Not if you're disobedient, it's not.

Did everyone else get a short series of questions at the end?

wordsmythe wrote:

Did everyone else get a short series of questions at the end?

When I was disobedient. When I behaved myself, I got the coin.

ClockworkHouse wrote:
wordsmythe wrote:

Did everyone else get a short series of questions at the end?

When I was disobedient. When I behaved myself, I got the coin.

Me three. The voice of authority wants to know why you hate it so much, and begs you to stay with it. Which works for me as allegory, without any specific interpretation: parents always have a special love for the disobedient child (look at the parable of the prodigal son), society often thinks that those who live on its fringes hate and want to destroy it (my experience as a long time "goth" probably applies to most subcultures)...

beeporama wrote:

parents always have a special love for the disobedient child (look at the parable of the prodigal son)

There's a lot more going on in that passage than you may realize.

wordsmythe wrote:
beeporama wrote:

parents always have a special love for the disobedient child (look at the parable of the prodigal son)

There's a lot more going on in that passage than you may realize.

That is quite possible. My familiarity with the Christian mythos (? - not sure what the most PC way for someone like me to put it is...?) is through casual study pretty much in a vacuum. The links unfortunately do not present a deeper reading that I can readily discern, but I'm happy to have you summarize it here or by PM if you'd like.

Despite a possibly poor choice of reference, though, I hope my point still stands: people often have a special love for the disobedient and the rebels, their perceived disdain sometimes increasing that love all the more. The different tone of the love you get from the voice of authority (tvoa) based on your obedience/disobedience feels authentic to me.

beeporama wrote:
wordsmythe wrote:
beeporama wrote:

parents always have a special love for the disobedient child (look at the parable of the prodigal son)

There's a lot more going on in that passage than you may realize.

That is quite possible. My familiarity with the Christian mythos (? - not sure what the most PC way for someone like me to put it is...?) is through casual study pretty much in a vacuum.
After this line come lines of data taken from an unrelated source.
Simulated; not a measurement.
{"formula": "La3Ir2Cu2Ge4", "space_group": "Immm", "property": "relaxed structure and formation energy", "method": {"name": "r²SCAN", "program": "dft", "known_error": "On alloys and other crystals with few anions or none in our tests, it missed measured formation enthalpies by 0.05 eV per atom and volumes by 1.5% on average. Its competing phases and elements may have used any of our builds. Put on one zero, their energies agreed within 0.13 meV per atom in nine of ten, but about one magnetic run in fifty ended in another state."}, "notes": ["A learned potential took the relaxation's first steps, and DFT finished it. No distortion of lower symmetry was looked for, except any that an order of spins or orbitals brings, so the crystal may be unstable against one.", "The values with spin–orbit coupling rest on a further run, with no atom moved. All the others leave it out.", "The hull is built from a list of measured and predicted phases of these elements, in the same method. Most of those were relaxed by a learned potential and then loosely by DFT, which in a few left the potential's cell as it was.", "In our tests the cohesive energies of 22 transition metals missed by 0.4 eV per atom on average, and a compound carries its elements' errors in proportion.", "The states at the Fermi level are averaged over about 0.1 eV.", "A label such as La1 counts that element's sites, in the structure's order.", "The formation energy is relative to double hcp La, fcc Ir, fcc Cu and diamond Ge.", "Our list of phases has no other structure of this formula, so none was compared."], "values": {"formation_energy_eV_per_atom": -0.805, "energy_above_hull_meV_per_atom": 0, "cohesive_energy_eV_per_atom": 5.29, "band_gap_eV": 0.0, "states_at_fermi_level_per_eV_per_atom": 0.55, "unenhanced_sommerfeld_coefficient_mJ_per_K2_per_mol_of_atoms": 1.29, "density_g_per_cm3": 9.06, "volume_Å3_per_atom": 20.3, "magnetic_order": "none", "formation_energy_with_spin_orbit_eV_per_atom": -0.799, "band_gap_with_spin_orbit_eV": 0.0, "states_at_fermi_level_with_spin_orbit_per_eV_per_atom": 0.55, "dimensions_of_bonding": 3, "is_polar": false, "nearest_neighbours_Å": {"Cu–Ge": 2.39, "Ir–Ge": 2.51, "La–Cu": 3.21, "La–Ge": 3.22}, "neighbours": {"La1": "4 Cu at 3.21 Å and 8 Ge at 3.26 Å", "La2": "6 Ge (4 at 3.22 and 2 at 3.23 Å), 4 Cu at 3.27 Å and 4 Ir (2 at 3.27 and 2 at 3.31 Å) [1 more Ge at 3.86 Å]", "Ir": "4 Ge (2 at 2.51 and 2 at 2.52 Å), 4 Ir at 3.00 Å and 4 La (2 at 3.27 and 2 at 3.31 Å)", "Cu": "3 Ge (2 at 2.39 and 1 at 2.47 Å) and 6 La (2 at 3.21 and 4 at 3.27 Å)", "Ge1": "2 Cu at 2.39 Å, 1 Ge at 2.56 Å and 6 La (2 at 3.23 and 4 at 3.26 Å)", "Ge2": "1 Cu at 2.47 Å, 4 Ir (2 at 2.51 and 2 at 2.52 Å) and 4 La at 3.22 Å"}, "lowest_mixture_of_other_formulas": [{"formula": "La3Cu4Ge4", "space_group": "Immm", "share_of_atoms": 0.5, "formation_energy_eV_per_atom": -0.681, "structure_is_from": "OQMD"}, {"formula": "La3Ir4Ge4", "space_group": "Immm", "share_of_atoms": 0.5, "formation_energy_eV_per_atom": -0.922, "structure_is_by_analogy": true}], "energy_above_that_mixture_meV_per_atom": -3}, "structure": {"cell": {"a": 4.25, "b": 4.224, "c": 24.878}, "sites": [["La", "2a", 0, 0, 0], ["La", "4j", 0.5, 0, 0.3511], ["Ir", "4i", 0, 0, 0.2493], ["Cu", "4j", 0.5, 0, 0.0967], ["Ge", "4i", 0, 0, 0.4486], ["Ge", "4j", 0.5, 0, 0.1958]], "relaxed_in": "r²SCAN", "before_relaxation": {"source": "a guess, made by putting other elements into another crystal's structure, and relaxing or resizing it with learned potentials", "space_group": "Immm", "cell": {"a": 4.22, "b": 4.232, "c": 25.021}, "sites": [["La", "2a", 0, 0, 0], ["La", "4j", 0.5, 0, 0.3513], ["Ir", "4i", 0, 0, 0.2499], ["Cu", "4j", 0.5, 0, 0.0973], ["Ge", "4i", 0, 0, 0.449], ["Ge", "4j", 0.5, 0, 0.1959]]}}, "notes_on_the_results": {"notes": ["The relaxed crystal is itself among the listed phases, one built by analogy with a form of La₃Ir₂Cu₂Si₄.", "No lower state came from starting with parallel or opposed spins."]}, "run_times": {"relaxation_and_ground_state": ["The learned potential PET-MAD, first guess at the structure, which DFT may not use (11 atoms): 21 s on 4 vCPUs (Intel Xeon).", "r²SCAN single point, 8 runs (11 atoms): from 14 s (200 k-points, light settings) to 26 s (400 k-points) on 4 vCPUs (AMD EPYC), summing to 2.7 min.", "r²SCAN single point, 4 runs (22 atoms, spin-polarised, light settings): from 24 s to 29 s (both of those: 100 k-points) on 16 vCPUs (AMD EPYC), summing to 1.7 min.", "r²SCAN relaxation (11 atoms, 200 k-points, 5 steps): 17 s on 16 vCPUs (AMD EPYC).", "r²SCAN single point with band energies (11 atoms, 200 k-points, bands at 174 k-points): 16 s on 16 vCPUs (AMD EPYC).", "r²SCAN single point with density of states (11 atoms, 147 k-points, 1,176-point k-mesh for the density of states): 17 s on 16 vCPUs (AMD EPYC).", "r²SCAN+SOC single point with density of states (11 atoms, 147 k-points, 1,176-point k-mesh for the density of states): 47 s on 16 vCPUs (AMD EPYC).", "Together these used 66 vCPU-minutes."]}}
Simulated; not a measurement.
{"formula": "NpPO4", "space_group": "P2_1/c", "property": "effective masses", "method": {"name": "r²SCAN without spin–orbit coupling or phonons, as the bare bands' conductivity masses, averaged over each edge's carriers at 300 K", "program": "The DFT code and BoltzTraP2 26.3.1"}, "notes": ["A carrier's mass is the harmonic mean over directions.", "The distance to the next band is the least at one k-point, among the states within 0.1 eV of the edge.", "The moments are held in their order, which a real crystal may have lost at 300 K. Another order, even of nearly the same energy, can halve or double a heavy mass.", "Values are capped at 50 mₑ. A heavier mass is only rough, and the interpolation's noise can make it far too light.", "In reality an actinide's 5f bands are much changed by spin–orbit coupling and by correlation, which are left out, so the figures for any edge that is made of them are only a rough guide.", "Coordinates of k are in the reciprocal axes of the conventional cell.", "The remaining notes are on the crystal's structure and ground state.", "A partly filled 5f shell has several states in r²SCAN, and a calculation can end in one that is up to 0.1 eV per atom above the lowest, with another gap and another ranking of the magnetic orders.", "The ground state's moments on neptunium are the spins alone, without the orbital moments that spin–orbit coupling brings. The real moments on neptunium, and their order, may be quite different, or they may vanish.", "r²SCAN puts the filled 5f levels of neptunium too high and the empty ones too low, so the real gap may be much wider than r²SCAN's, as it was by 1.5 to 2 eV in our tests of three dioxides.", "With spin–orbit coupling a gap in r²SCAN is usually too narrow, so it needn't be nearer the real one than the gap without.", "r²SCAN can choose the wrong magnetic order, or give one to a crystal that really has none."], "caution": "Some of these results are doubtful; see the notes after them.", "structure": {"cell": {"a": 6.468, "b": 7.032, "c": 8.209, "beta": 126.41}, "sites": [["Np", "4e", 0.1826, 0.1645, 0.2834], ["P", "4e", 0.3074, 0.6642, 0.1945], ["O", "4e", 0.1151, 0.6681, 0.6172], ["O", "4e", 0.196, 0.5069, 0.2521], ["O", "4e", 0.3301, 0.6062, 0.0248], ["O", "4e", 0.417, 0.2164, 0.1286]], "relaxed_in": "r²SCAN", "starting_structure": "a guess, made by putting other elements into another crystal's structure, and relaxing or resizing it with learned potentials"}, "values": {"electron_mass_mₑ": "over 50", "electron_masses_by_direction_mₑ": {"at 12° from the normal to the bc plane": 39, "at 12° from c": "over 50", "along b": "over 50"}, "electron_density_of_states_mass_mₑ": 34, "effective_density_of_conduction_states_at_300_K_per_cm3": 4.9e+21, "conduction_bottom_at": "near k = (0.36, 0.5, −0.73)", "distance_to_the_next_conduction_band_of_its_spin_eV": 0.0, "hole_mass_mₑ": 41, "hole_masses_by_direction_mₑ": {"along b": 31, "at 15° from c": 34, "at 15° from the normal to the bc plane": "over 50"}, "hole_density_of_states_mass_mₑ": 28, "effective_density_of_valence_states_at_300_K_per_cm3": 3.6e+21, "valence_top_at": "zone-boundary point k = (0, 0.5, 0.5)", "distance_to_the_next_valence_band_of_its_spin_eV": 0.0}, "ground_state": {"method": "r²SCAN", "program": "dft", "energy_above_hull_meV_per_atom": 0, "magnetic_order": "antiferromagnetic"}, "notes_on_the_results": {"notes": ["Electrons, whose edge lies at a point near k = (0.36, 0.5, −0.73): 38.7 mₑ at 12° from the normal to the bc plane, 77 at 12° from c and 150 along b, with a harmonic mean of 66. Their density-of-states mass, with all bands and valleys, is 33.6 mₑ. At the edge's own wavevector, the next band of its spin lies 0.05 eV higher. Among the states within 0.1 eV of the edge, that vertical distance falls to zero.", "Holes, whose edge lies at the zone-boundary point k = (0, 0.5, 0.5): 30.9 mₑ along b, 33.7 at 15° from c and 87 at 15° from the normal to the bc plane, with a harmonic mean of 40.8. Their density-of-states mass, with all bands and valleys, is 27.6 mₑ. Two bands of one spin meet at the edge, to within 5 meV.", "HSE06 puts the conduction bottom at zone-boundary point k = (0.5, 0.5, 0), so the electrons' masses may differ from these.", "The gap of these bands, 1.98 eV, is well under HSE06's, 3.93, so their edges may be other states than the real ones, or have other shapes.", "The interpolation failed our checks on a uniform k-mesh of 180 points, so these masses are from one of 504, with any finer points near the band edges."], "on_the_method": {"known_error": "We have no test on magnets or on bands as narrow as its electrons' and holes', whose masses depend strongly on the functional, and whose real carriers often hop as small polarons."}}, "run_times": {"this_property": ["r²SCAN single point with band energies, 10 runs (24 atoms, 126 k-points, spin-polarised): from 90 s (bands at 62 k-points) to 8.3 min (bands at 320 k-points) on 16 vCPUs, summing to 51 min.", "BoltzTraP2, band interpolation and Boltzmann transport, 2 runs (24 atoms, 28 bands): 8 s (69 irreducible k-points) and 8 s (768 irreducible k-points) on 4 vCPUs (AMD EPYC).", "Together these used 14 vCPU-hours."]}}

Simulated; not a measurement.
{"formula": "CsMgH3", "space_group": "R-3m", "property": "point defect", "of": {"defect": "H vacancy", "site": ["H", "18h", 0.1362, 0.8638, 0.5591]}, "method": {"name": "r²SCAN supercell at one k-point, searched from several starting structures in PBEsol, corrected for its size, and set against HSE06's band edges", "program": "VASP 6.6.1, with our DFT code for the band edges and the permittivity, and pydefect 0.10.1 for the correction", "known_error": "Seven anion vacancies' levels were 0.6 eV from measured ones on average; formation energies were 0.5 eV off for Schottky and Frenkel pairs, nearly all in halides, and a like calculation of neutral oxygen vacancies was 0.8 eV off."}, "notes": ["Charges from +1 to −1 were calculated, in a supercell of 60 atoms whose images lie 10.3 Å apart. There, at one mean-value k-point, away from Γ, VASP relaxed seven defect structures with PBEsol, and then, with r²SCAN, the best at each charge that the defect held. A relaxation stops, often at its first step in the second functional, once it is predicted to gain under 4 meV more in the first or 8 meV in the second, and that gain is counted. One that runs out of steps may have up to 50 meV left. The size correction (after Kumagai and Oba) uses a static permittivity of 7.9. Of two sites it is on the one that is lowest at a charge of +1, by 0.31 eV in PBEsol. Its other charges were started only there, and on another site its levels may differ.", "The remaining notes are on the crystal's structure and ground state.", "The measured crystal that matches it was made under high pressure, and may be only metastable at normal pressure.", "The gap in r²SCAN is typically 20 to 30% too narrow, by our tests."], "caution": "Some of these results are doubtful; see the notes after them.", "values": {"host_band_gap_eV": 3.67, "stable_charges": [1, 0], "further_charges_may_be_stable": true, "transition_levels": [{"charges": "+1/0", "above_valence_band_eV": 2.87, "below_conduction_band_eV": 0.8}], "formation_energy_with_fermi_level_at_valence_band_top_eV": {"+1": -1.95, "0": 0.93, "-1": 5.03}, "formation_energy_with_fermi_level_in_mid_gap_eV": -0.11, "growth_for_these_energies": {"chemical_potentials_from_elements_at_0_K_eV": {"H": -0.41}, "in_equilibrium_with": ["elemental Mg", "solid Cs₄Mg₃H₁₀ from the Materials Project"]}, "unpaired_electrons": {"+1": 0, "0": 1}, "capture_of_a_carrier": {"charge_before": 0, "captures": "hole", "zero_phonon_line_eV": 2.87, "relaxation_energy_eV": 0.86, "mean_phonon_energy_meV": 93, "huang_rhys_factor": 9.3, "classical_barrier_to_nonradiative_capture_eV": 1.17, "emission_peak_if_radiative_eV": 2.01, "emission_width_at_300_K_eV": 0.69}}, "structure": {"cell": {"a": 6.232, "c": 22.249}, "sites": [["Cs", "3a", 0, 0, 0], ["Cs", "6c", 0, 0, 0.2132], ["Mg", "3b", 0, 0, 0.5], ["Mg", "6c", 0, 0, 0.3791], ["H", "9e", 0.5, 0, 0], ["H", "18h", 0.1362, 0.8638, 0.5591]], "relaxed_in": "r²SCAN", "starting_structure": "a measured one, of the deuterated compound, from the Crystallography Open Database"}, "ground_state": {"method": "r²SCAN", "program": "our DFT code", "energy_above_hull_meV_per_atom": 0, "magnetic_order": "none"}, "notes_on_the_results": {"notes": ["Aligned by the mean electrostatic potential, HSE06's valence-band top lies 0.41 eV below r²SCAN's, and its conduction-band bottom 0.02 eV above r²SCAN's, whose gap is 3.25 eV with the supercell's settings. Unless it is said below, a deep level stays put while those edges move, so its depth changes by that edge's shift.", "No negative state was found to be stable in the gap (though the crossing (0/−1) lies only 0.43 eV inside the conduction band).", "At a charge of +1, its 2 nearest Mg (at first 1.97 to 2.01 Å away) move about 0.2 Å outwards. At a charge of 0, with one unpaired electron and 53% of the atoms' spin on two Mg and two Cs, its 2 nearest Mg (at first 1.97 to 2.01 Å away) move about 0.05 Å outwards.", "By these energies the crystal can't form from H₂ at 1000 K and 1 bar (−0.71 eV for H), so the growth that needs the least of that gas is taken, whether or not it is the best.", "At a charge of 0 the defect can capture a hole from the valence-band top, which frees 2.87 eV. The atoms then move, by 2.7 amu^½ Å in mass-weighted distance, and give 0.86 eV to phonons, so the emission peaks at 2.01 eV. Of that relaxation, 0.33 eV is the correction for the cell's size, mostly for the ions' polarisation beyond it. The motion and its forces are only those within the cell. By the forces that set off that motion, the phonons' mean energy is 93 meV, and so the Huang–Rhys factor is 9.3. That makes the band 0.67 eV wide at half its height in the cold, and 0.69 eV at 300 K. The two states' parabolas cross 1.2 eV up, which is the classical barrier to capture without light. Any error in HSE06's gap passes into these energies. Stiff modes rule the phonons' mean energy, so the Huang–Rhys factor is a lower bound. The hole is taken from its band's edge, though by this method it first traps itself in this crystal, by 0.42 eV, which would lower the zero-phonon line by as much. In our tests in GaN, this method's emission peaks were 0.15 to 0.9 eV too low.", "A separate search, for the crystal's doping limits, found this defect lower, with a formation energy at the valence-band top of 4.34 eV at a charge of −1, though perhaps on another site. So a stable charge or a level may be missing or wrong here.", "With the Fermi level less than 1.95 eV above the valence-band top its energy is below zero, so it would form until it had pushed the Fermi level back.", "HSE06 often makes so wide a gap too narrow, by a few tenths of an eV or, in the widest, by over 2 eV, so levels may lie further from one edge or both than is given, and one just inside the true gap may be missed. The edges' error also passes into the formation energies of charged states, and of those with a shallow or localised carrier.", "Another form of this crystal is 3 meV per atom lower, so this one may be unstable to a distortion that this supercell can't hold."]}, "run_times": {"this_property": ["Our DFT code, r²SCAN single point (15 atoms, 49 k-points): 6 s on 4 vCPUs (Intel Xeon).", "Our DFT code, HSE06 single point with band energies (15 atoms, 25 k-points, bands at 2 k-points): 21 s on 16 vCPUs (AMD EPYC).", "Our DFT code, r²SCAN single point with band energies (15 atoms, 108 k-points, bands at 4 k-points): 10 s on 4 vCPUs (Intel Xeon).", "Our DFT code, r²SCAN DFPT Γ-point phonons, permittivity and Born charges with their ground state (15 atoms, 49 k-points, further k-points of its own for the field's response): 17 s on 16 vCPUs (AMD EPYC).", "pydefect, finite-size charge corrections, 8 runs: 2 to 4 s each on 4 vCPUs (AMD EPYC), summing to 23 s.", "Its runs, timed or not, include those on the perfect crystal, and any on an element, but not those behind its hull of competing phases."]}}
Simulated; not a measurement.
{"formula": "Ba2Bi2O5", "space_group": "P4/mmm", "property": "phonon spectrum", "method": {"name": "harmonic phonons by finite displacements in r²SCAN", "program": "Our DFT code for the forces and phonopy 4.13 for the interpolation, with our own scripts for the force constants and sums", "known_error": "In our tests of r²SCAN, 11 of 136 crystals with a measured structure had an imaginary mode, and in 7 crystals whose lowest mode was at 20i to 73i cm⁻¹, VASP's lay within 9 cm⁻¹ of it."}, "notes": ["The force constants are from frozen waves at 8 distinct wavevectors, on a superlattice that is at least 12 Å across.", "The electrons are smeared by 0.15 eV, which weakens any anomaly that comes from the Fermi surface.", "The zone's boundary is listed only where a wave doubles the cell.", "In a metal an imaginary mode can depend on the functional: in our test on a compound without moments, one of about 70i cm⁻¹ in r²SCAN was a real 75 in PBEsol.", "The k-points can move a metal's low modes far: in our tests a denser mesh raised one by half in one metal, and made a large imaginary one real in another.", "The dispersion's lines are in the reciprocal axes of the conventional cell, and run from Γ up to the wave that doubles the primitive cell. A point with * is interpolated, which is least sure for the lowest branches, and can make a real mode imaginary.", "A negative frequency is an imaginary one.", "The vibrations are calculated without spin–orbit coupling, which can shift them with such heavy atoms."], "caution": "Some of these results are doubtful; see the notes after them.", "values": {"has_imaginary_modes": true, "most_imaginary_frequency_cm-1": -124, "most_imaginary_at": "R", "highest_frequency_cm-1": 651, "optical_frequencies_at_gamma_cm-1": [-25, -25, 55, 66, 66, 69, 69, 93, 93, 117, 124, 141, 141, 143, 144, 149, 149, 187, 187, 201, 232, 232, 295, 597], "frequencies_at_zone_boundary_cm-1": {"R": [-124, 20, 38, 46, 64, 64, 75, 76, 86, 89, 98, 115, 119, 129, 176, 176, 181, 185, 194, 200, 214, 215, 247, 318, 504, 526, 647], "A": [-119, -119, -92, -68, 37, 37, 58, 58, 71, 78, 93, 136, 136, 154, 154, 156, 206, 206, 269, 269, 290, 312, 477, 478, 520, 551, 644], "M": [-106, -97, -97, -43, 43, 43, 49, 64, 67, 67, 91, 111, 111, 161, 161, 164, 197, 197, 258, 272, 272, 337, 475, 480, 519, 584, 606], "X": [-40, 36, 44, 45, 53, 56, 59, 75, 85, 96, 97, 106, 115, 124, 137, 153, 157, 167, 193, 224, 225, 225, 247, 323, 505, 552, 604], "Z": [-36, -36, 19, 19, 37, 37, 71, 80, 80, 89, 89, 95, 109, 138, 145, 145, 150, 155, 155, 186, 196, 196, 224, 224, 247, 254, 651]}, "dispersion_cm-1": {"(ζ, 0, 0)": {"ζ = 0": [-25, -25, 0, 0, 0, 55, 66, 66, 69, 69, 93, 93, 117, 124, 141, 141, 143, 144, 149, 149, 187, 187, 201, 232, 232, 295, 597], "ζ = 1/4*": [26, 31, 36, 44, 59, 72, 72, 80, 83, 86, 96, 98, 110, 111, 137, 147, 173, 182, 196, 199, 201, 236, 260, 296, 400, 444, 599], "ζ = 1/2": [-40, 36, 44, 45, 53, 56, 59, 75, 85, 96, 97, 106, 115, 124, 137, 153, 157, 167, 193, 224, 225, 225, 247, 323, 505, 552, 604]}, "(ζ, ζ, 0)": {"ζ = 0": [-25, -25, 0, 0, 0, 55, 66, 66, 69, 69, 93, 93, 117, 124, 141, 141, 143, 144, 149, 149, 187, 187, 201, 232, 232, 295, 597], "ζ = 1/4": [-29, 33, 43, 46, 52, 64, 66, 67, 72, 81, 84, 87, 99, 120, 143, 153, 167, 170, 231, 242, 262, 308, 383, 393, 436, 530, 601], "ζ = 1/2": [-106, -97, -97, -43, 43, 43, 49, 64, 67, 67, 91, 111, 111, 161, 161, 164, 197, 197, 258, 272, 272, 337, 475, 480, 519, 584, 606]}, "(0, 0, ζ)": {"ζ = 0": [-25, -25, 0, 0, 0, 55, 66, 66, 69, 69, 93, 93, 117, 124, 141, 141, 143, 144, 149, 149, 187, 187, 201, 232, 232, 295, 597], "ζ = 1/4*": [-29, -29, 12, 12, 43, 49, 49, 77, 77, 88, 90, 90, 115, 132, 141, 143, 143, 154, 154, 184, 190, 190, 195, 229, 229, 287, 625], "ζ = 1/2": [-36, -36, 19, 19, 37, 37, 71, 80, 80, 89, 89, 95, 109, 138, 145, 145, 150, 155, 155, 186, 196, 196, 224, 224, 247, 254, 651]}}, "density_of_states": {"bin_width_cm-1": 40, "percent_of_modes": [6, 21, 15, 11, 10, 7, 6, 4, 2, 1, 1, 2, 3, 1, 1, 2, 1], "percent_imaginary": 6.3}, "mean_frequency_cm-1": null, "zero_point_energy_meV_per_atom": null, "vibrational_entropy_J_per_K_mol_atoms": null, "isochoric_heat_capacity_J_per_K_mol_atoms": null}, "structure": {"cell": {"a": 4.553, "c": 7.835}, "sites": [["Ba", "1a", 0, 0, 0], ["Ba", "1b", 0, 0, 0.5], ["Bi", "2h", 0.5, 0.5, 0.2677], ["O", "1c", 0.5, 0.5, 0], ["O", "4i", 0, 0.5, 0.263]], "relaxed_in": "r²SCAN", "starting_structure": "a calculated one from the Open Quantum Materials Database"}, "ground_state": {"method": "r²SCAN", "program": "our DFT code", "energy_above_hull_meV_per_atom": 94, "magnetic_order": "none"}, "notes_on_the_results": {"notes": ["The imaginary modes weren't calculated again with more k-points, although too few can make one where the bands are steep.", "There are imaginary modes at 8 of the 8 wavevectors that were calculated. The lowest calculated mode is 124i cm⁻¹ at R. It has 99% of its kinetic energy on O. O moves furthest. So the crystal, as calculated, would distort at 0 K, unless zero-point motion prevents it. Heat can make such a structure stable, which harmonic phonons can't show.", "The sums over the modes don't count as values, since they need every mode to be real. With every imaginary mode, which is 6.3% of all, taken as a real one of the same size, the sums over the zone give a mean frequency of 183 cm⁻¹, a zero-point energy of 34.0 meV per atom, and at 298 K an entropy of 37.5 and a heat capacity of 22.7 J/(K·mol of atoms). The lowest gap in the spectrum runs from 590 to 597 cm⁻¹.", "It's calculated as a metal, without LO–TO splitting, so if the real crystal has a gap, the top of each band of modes may be too low.", "The remaining notes are on the crystal's structure and ground state.", "The crystal lies 94 meV per atom above another structure of this formula, one from our own calculations in space group P2_1/m.", "Another structure of this formula, one from the Materials Project in space group P2_1/c, lies 92 meV per atom below the crystal.", "The ground state's bands, in r²SCAN, touch or overlap only slightly, and that functional can close a real gap."]}, "run_times": {"this_property": ["Our DFT code, r²SCAN single point (9 atoms, 512 k-points): 16 s on 4 vCPUs (AMD EPYC).", "Our DFT code, r²SCAN single point, 38 runs: from 14 s (9 atoms, 512 k-points) to 96 s (36 atoms, 128 k-points) on 16 vCPUs, summing to 25 min.", "phonopy, phonon spectrum and thermal properties from given force constants (9 atoms): 2 s on 4 vCPUs (AMD EPYC).", "phonopy, phonon density of states from given force constants (9 atoms): 2 s on 4 vCPUs (AMD EPYC).", "phonopy, phonon dispersion from given force constants (9 atoms): 2 s on 4 vCPUs (AMD EPYC).", "Together these used 6.6 vCPU-hours."]}}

The links unfortunately do not present a deeper reading that I can readily discern, but I'm happy to have you summarize it here or by PM if you'd like.

I would have just linked to the Amazon page for the book if Amazon weren't broken yesterday. The gist of the book is that both children were obstinate and wrong in their own ways (one in an obvious way, the other through treating his family like a rule set to min/max), but that the elder brother has trouble looking past his self-righteous attitude to realize he has a problem. It's a neat tangent, but a tangent all the same.

Despite a possibly poor choice of reference, though, I hope my point still stands: people often have a special love for the disobedient and the rebels, their perceived disdain sometimes increasing that love all the more. The different tone of the love you get from the voice of authority (tvoa) based on your obedience/disobedience feels authentic to me.

The point does still stand. The US is a nation built out of rebels and underdogs, and we love that sort (so long as they win or have the marketing of the Tribune Company behind them).